Exercise text:
Segment Open

I’m intrigued, but not yet completely sold on this, but it’s definitely a writer worth reading, and a set of concepts worth pursuing.

UPDATE: As usual, our comments section kicks the discussion up another notch or two – esp. “Laocoon” and team member Robin Burke.

18 thoughts on “Stigmergy”

  1. Joe,

    Thanks. When I first starting writing about a new form of terrorism — small groups of guerrillas that attack infrastructure to undermine states — I thought it was 5 to 10 years out. Iraq has accelerated everything. Iraq is has been an amazing catalyst for the emergence of this form warfare.

    Sincerely,

    John Robb
    PS. My personal site is http://jrobb.mindplex.org

  2. The ‘small groups’ stuff was amply pioneered by Bill Lind in his 1989 article on ‘Fourth Generation Warfare’. The basic idea of self-organizing systems is quite old – at least as old as ‘the invisible hand of the market’.

    On the other hand, most Americans denigrate anything old, and only pay attention to the new. Hence, ancient and tested concepts can only be revived under new names. Check out ‘effects-based operations’, which the *originator* (Deptula) openly states is just a new label to try to get people to pay attention to an ancient idea!

    ‘stigmirgy’ seems like just another fancy new term for old commonsense.

  3. Laocoon misses the point, I think.

    What is new in the last few years about effects-based operations is not the *idea* of it, but its integration into military doctrine, planning, assessment tools, operational tactics and training. I can speak to that personally, as I helped to write the software being used by Combined Task Force 180 in Afghanistan for assessment …..

    Similarly, what is new in the study of emergent behavior is not the *idea* of small group interactions, but rather ways to identify and characterize the interactions and their resulting emergent behavior over time. The result has been actor-based simulations which often give a different insight into the potential value (or pitfalls) of particular weapons systems, tactics or doctrine. On the commercial side, this sort of simulation and analysis is beginning to inform things like electric power pricing in response to rapidly-fluctuating demand.

  4. No, Gary, you’ve got it all wrong.

    Niven was the inventor of flash crowds.

    An entirely different phenomenon.

  5. “An entirely different phenomenon.”

    I’d say “if you say so,” but that might seem rude, which is not might intent. So I’ll say: um, okay. I don’t think that intentionality makes it “entirely different,” but it’s a subjective opinion.

Segment Closed

Exercise instructions: In the comments on "Stigmergy", how far off did the writer of the first comment originally think the new form of terrorism was?

Record set:
Segment Open

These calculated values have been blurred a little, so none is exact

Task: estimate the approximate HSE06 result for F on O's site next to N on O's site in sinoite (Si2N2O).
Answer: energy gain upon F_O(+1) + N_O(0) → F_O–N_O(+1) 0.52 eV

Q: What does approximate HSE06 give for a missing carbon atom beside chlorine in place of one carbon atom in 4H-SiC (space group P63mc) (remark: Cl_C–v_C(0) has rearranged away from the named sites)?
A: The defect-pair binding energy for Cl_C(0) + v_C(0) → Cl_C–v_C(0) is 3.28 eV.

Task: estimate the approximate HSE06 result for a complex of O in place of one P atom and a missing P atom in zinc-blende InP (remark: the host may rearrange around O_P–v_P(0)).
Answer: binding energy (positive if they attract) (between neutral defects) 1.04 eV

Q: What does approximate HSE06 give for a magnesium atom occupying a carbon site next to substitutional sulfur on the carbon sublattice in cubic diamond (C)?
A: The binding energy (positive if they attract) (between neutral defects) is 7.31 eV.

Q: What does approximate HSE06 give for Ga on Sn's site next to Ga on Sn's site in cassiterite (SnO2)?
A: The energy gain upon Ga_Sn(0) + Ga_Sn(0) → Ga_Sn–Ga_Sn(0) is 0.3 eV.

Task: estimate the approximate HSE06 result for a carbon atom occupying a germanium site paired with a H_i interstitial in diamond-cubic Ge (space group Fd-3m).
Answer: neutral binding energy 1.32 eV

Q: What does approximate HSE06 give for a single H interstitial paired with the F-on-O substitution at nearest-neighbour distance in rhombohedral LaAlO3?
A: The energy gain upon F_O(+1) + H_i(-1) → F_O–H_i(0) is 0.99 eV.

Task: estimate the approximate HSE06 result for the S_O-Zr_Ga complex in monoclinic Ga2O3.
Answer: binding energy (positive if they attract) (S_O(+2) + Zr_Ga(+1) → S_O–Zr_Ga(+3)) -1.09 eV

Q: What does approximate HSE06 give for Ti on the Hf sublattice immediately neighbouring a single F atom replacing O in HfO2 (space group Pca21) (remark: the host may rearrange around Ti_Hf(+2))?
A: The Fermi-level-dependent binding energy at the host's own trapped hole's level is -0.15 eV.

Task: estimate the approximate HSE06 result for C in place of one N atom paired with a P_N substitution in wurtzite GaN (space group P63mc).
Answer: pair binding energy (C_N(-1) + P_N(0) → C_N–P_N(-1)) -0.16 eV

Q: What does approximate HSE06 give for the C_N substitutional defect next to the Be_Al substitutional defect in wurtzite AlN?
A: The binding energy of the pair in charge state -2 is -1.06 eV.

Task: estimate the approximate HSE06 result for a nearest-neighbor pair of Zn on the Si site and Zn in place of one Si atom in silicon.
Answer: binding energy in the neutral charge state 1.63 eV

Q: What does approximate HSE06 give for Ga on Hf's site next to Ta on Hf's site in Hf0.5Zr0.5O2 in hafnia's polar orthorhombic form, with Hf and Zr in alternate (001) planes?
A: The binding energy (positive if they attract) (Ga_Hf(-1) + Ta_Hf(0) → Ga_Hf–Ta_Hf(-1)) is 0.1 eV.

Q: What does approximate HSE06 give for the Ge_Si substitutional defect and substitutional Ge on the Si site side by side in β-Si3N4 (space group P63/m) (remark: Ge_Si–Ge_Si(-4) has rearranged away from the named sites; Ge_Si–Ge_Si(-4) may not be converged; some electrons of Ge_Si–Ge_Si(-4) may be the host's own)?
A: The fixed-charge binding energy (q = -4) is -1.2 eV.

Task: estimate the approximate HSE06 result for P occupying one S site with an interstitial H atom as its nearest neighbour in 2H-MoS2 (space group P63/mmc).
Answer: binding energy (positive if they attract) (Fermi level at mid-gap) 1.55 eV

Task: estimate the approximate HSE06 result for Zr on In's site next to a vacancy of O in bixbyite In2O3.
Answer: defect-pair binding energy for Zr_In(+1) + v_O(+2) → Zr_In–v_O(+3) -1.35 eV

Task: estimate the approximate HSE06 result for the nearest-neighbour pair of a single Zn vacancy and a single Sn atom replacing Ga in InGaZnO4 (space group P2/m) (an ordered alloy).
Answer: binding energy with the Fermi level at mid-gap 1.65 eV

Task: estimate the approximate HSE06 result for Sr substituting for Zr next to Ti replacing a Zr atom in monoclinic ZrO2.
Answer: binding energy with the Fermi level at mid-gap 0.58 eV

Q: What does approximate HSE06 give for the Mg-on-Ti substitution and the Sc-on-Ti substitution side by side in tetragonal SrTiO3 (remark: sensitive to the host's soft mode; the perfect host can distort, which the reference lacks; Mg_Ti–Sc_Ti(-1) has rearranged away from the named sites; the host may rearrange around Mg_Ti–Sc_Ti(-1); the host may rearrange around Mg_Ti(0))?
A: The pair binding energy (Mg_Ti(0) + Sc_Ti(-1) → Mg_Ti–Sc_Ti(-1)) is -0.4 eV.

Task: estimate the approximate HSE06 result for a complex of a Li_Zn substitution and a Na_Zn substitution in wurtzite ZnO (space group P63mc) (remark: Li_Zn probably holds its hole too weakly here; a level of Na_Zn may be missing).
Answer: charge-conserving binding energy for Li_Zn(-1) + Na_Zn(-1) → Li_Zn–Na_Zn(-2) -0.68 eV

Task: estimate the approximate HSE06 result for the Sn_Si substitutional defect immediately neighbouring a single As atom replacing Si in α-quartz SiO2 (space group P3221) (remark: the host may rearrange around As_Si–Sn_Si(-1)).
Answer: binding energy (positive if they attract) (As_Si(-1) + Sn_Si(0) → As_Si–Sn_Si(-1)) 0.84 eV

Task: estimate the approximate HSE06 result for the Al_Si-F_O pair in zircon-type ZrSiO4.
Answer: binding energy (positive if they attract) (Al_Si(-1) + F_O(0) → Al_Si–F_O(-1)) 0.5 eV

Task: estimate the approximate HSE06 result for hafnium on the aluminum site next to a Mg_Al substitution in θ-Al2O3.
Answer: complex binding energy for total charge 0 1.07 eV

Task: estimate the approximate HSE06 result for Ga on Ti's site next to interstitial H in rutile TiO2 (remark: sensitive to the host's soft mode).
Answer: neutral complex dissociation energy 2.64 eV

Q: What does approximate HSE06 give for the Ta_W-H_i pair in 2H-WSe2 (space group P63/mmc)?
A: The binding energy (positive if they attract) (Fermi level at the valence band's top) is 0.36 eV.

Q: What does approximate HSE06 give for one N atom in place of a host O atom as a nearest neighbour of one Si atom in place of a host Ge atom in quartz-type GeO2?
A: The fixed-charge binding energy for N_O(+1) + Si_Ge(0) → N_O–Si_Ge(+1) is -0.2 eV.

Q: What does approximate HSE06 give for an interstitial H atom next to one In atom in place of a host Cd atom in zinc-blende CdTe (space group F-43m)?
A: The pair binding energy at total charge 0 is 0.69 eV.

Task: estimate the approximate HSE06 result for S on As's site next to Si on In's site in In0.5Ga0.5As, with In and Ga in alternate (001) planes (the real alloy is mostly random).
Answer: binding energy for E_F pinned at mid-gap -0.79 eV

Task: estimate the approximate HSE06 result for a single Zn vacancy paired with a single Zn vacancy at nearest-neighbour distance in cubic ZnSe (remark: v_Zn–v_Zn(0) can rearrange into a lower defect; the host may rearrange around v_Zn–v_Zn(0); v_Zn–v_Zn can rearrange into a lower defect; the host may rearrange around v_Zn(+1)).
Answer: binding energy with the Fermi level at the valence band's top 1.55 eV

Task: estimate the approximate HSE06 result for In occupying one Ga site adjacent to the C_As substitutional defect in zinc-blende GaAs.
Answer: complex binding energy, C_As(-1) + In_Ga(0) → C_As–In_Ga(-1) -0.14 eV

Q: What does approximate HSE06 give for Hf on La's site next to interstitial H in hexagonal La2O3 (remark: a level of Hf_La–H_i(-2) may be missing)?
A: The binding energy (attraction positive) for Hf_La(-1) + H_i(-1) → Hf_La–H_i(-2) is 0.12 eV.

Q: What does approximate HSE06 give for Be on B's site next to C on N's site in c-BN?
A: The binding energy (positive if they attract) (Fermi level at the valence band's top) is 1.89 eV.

Segment Closed

Answer box: 5 to 10 years out.